▸ **Exercise**
The result should be every line in the data below that carries the string "pressure".

▸ **Entries supplied**
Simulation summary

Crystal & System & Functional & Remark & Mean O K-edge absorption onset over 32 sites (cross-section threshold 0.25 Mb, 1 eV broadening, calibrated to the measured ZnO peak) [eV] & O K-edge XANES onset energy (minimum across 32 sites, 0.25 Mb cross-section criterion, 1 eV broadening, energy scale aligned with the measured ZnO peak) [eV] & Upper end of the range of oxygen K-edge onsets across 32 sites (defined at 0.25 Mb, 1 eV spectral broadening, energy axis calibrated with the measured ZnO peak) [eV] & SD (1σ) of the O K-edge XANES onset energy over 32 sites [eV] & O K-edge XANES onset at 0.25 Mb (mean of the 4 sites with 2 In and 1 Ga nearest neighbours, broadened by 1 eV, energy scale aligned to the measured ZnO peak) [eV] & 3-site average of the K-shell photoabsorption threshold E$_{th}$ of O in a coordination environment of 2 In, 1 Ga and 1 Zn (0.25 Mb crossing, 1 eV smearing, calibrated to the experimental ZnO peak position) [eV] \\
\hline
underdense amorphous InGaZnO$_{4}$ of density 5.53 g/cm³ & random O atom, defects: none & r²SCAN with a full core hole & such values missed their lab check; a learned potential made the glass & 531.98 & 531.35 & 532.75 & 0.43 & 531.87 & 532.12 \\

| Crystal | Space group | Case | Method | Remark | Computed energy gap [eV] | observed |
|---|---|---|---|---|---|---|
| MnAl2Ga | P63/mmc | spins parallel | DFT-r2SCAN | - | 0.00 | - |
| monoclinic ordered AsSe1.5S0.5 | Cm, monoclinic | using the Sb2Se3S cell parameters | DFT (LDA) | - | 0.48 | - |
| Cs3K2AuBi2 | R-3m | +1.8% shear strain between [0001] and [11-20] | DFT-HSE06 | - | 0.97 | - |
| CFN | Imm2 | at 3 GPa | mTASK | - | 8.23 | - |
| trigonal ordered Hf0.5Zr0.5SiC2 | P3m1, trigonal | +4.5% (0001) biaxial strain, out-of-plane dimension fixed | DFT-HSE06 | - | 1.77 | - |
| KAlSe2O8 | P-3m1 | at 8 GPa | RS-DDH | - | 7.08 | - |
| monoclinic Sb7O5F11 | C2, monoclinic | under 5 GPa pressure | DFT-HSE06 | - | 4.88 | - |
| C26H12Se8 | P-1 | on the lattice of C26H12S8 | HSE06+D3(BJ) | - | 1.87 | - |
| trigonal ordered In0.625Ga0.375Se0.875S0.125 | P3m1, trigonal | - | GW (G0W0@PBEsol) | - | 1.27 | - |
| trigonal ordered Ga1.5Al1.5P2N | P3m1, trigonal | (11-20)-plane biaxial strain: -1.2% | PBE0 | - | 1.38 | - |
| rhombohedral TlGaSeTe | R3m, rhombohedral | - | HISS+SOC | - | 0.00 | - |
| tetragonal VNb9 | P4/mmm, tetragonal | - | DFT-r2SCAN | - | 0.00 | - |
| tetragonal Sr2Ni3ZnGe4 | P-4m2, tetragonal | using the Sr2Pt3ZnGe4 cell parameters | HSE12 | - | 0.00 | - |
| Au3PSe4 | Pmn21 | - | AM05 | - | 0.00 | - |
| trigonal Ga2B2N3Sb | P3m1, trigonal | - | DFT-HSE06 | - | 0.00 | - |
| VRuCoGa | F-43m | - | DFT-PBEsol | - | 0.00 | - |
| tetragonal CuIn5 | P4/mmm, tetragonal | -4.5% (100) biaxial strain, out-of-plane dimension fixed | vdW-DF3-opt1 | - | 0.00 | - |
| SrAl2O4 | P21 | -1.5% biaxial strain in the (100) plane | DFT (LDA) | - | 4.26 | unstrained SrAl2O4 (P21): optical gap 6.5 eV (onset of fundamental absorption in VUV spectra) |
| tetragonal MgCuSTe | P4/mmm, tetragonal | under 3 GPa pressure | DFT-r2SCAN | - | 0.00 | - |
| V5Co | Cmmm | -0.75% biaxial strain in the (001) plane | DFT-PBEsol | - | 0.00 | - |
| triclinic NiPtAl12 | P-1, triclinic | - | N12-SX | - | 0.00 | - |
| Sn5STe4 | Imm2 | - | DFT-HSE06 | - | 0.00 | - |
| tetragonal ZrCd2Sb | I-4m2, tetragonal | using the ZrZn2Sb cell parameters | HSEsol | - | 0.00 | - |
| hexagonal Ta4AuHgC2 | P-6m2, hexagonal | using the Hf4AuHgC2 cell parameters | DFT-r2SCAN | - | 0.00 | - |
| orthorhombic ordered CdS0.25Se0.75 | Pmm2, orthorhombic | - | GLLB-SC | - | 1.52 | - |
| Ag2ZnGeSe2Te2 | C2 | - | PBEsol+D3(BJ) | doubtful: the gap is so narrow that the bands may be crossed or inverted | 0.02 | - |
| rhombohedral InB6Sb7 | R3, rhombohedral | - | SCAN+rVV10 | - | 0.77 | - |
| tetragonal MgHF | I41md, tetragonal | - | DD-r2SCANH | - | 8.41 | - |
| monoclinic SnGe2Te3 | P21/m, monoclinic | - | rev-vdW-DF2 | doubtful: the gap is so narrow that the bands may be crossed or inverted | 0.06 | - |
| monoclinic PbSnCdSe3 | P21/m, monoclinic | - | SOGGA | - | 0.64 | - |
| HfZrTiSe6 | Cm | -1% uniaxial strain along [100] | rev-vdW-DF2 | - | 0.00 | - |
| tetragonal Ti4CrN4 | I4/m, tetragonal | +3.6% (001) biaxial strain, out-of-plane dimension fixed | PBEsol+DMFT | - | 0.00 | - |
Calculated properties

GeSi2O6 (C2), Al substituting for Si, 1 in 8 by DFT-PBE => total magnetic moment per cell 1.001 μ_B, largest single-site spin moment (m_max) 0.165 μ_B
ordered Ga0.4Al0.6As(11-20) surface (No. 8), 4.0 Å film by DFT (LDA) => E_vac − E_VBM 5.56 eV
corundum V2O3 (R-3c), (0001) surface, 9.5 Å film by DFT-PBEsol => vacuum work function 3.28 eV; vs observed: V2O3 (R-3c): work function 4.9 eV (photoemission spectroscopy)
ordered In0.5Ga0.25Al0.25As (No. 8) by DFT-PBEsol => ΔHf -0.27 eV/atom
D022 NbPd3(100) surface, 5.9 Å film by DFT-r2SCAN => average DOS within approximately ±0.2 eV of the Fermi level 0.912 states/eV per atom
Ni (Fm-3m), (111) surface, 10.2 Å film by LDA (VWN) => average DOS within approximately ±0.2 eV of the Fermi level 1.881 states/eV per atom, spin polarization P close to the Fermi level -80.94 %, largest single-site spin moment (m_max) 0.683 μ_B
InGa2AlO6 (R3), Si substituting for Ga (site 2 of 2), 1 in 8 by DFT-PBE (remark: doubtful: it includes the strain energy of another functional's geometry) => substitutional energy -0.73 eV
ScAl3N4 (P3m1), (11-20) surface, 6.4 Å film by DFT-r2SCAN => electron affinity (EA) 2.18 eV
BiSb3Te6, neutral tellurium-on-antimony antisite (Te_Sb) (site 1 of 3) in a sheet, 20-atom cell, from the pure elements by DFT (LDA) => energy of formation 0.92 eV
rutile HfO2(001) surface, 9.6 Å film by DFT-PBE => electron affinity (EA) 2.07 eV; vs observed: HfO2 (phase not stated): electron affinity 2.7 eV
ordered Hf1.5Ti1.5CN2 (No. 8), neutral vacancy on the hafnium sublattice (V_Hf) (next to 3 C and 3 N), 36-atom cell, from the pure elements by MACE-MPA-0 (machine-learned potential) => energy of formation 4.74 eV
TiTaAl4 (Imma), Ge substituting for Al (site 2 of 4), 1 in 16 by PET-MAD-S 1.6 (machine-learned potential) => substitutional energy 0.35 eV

▸ **Response to the task**
| monoclinic Sb7O5F11 | C2, monoclinic | under 5 GPa pressure | DFT-HSE06 | - | 4.88 | - |
| tetragonal MgCuSTe | P4/mmm, tetragonal | under 3 GPa pressure | DFT-r2SCAN | - | 0.00 | - |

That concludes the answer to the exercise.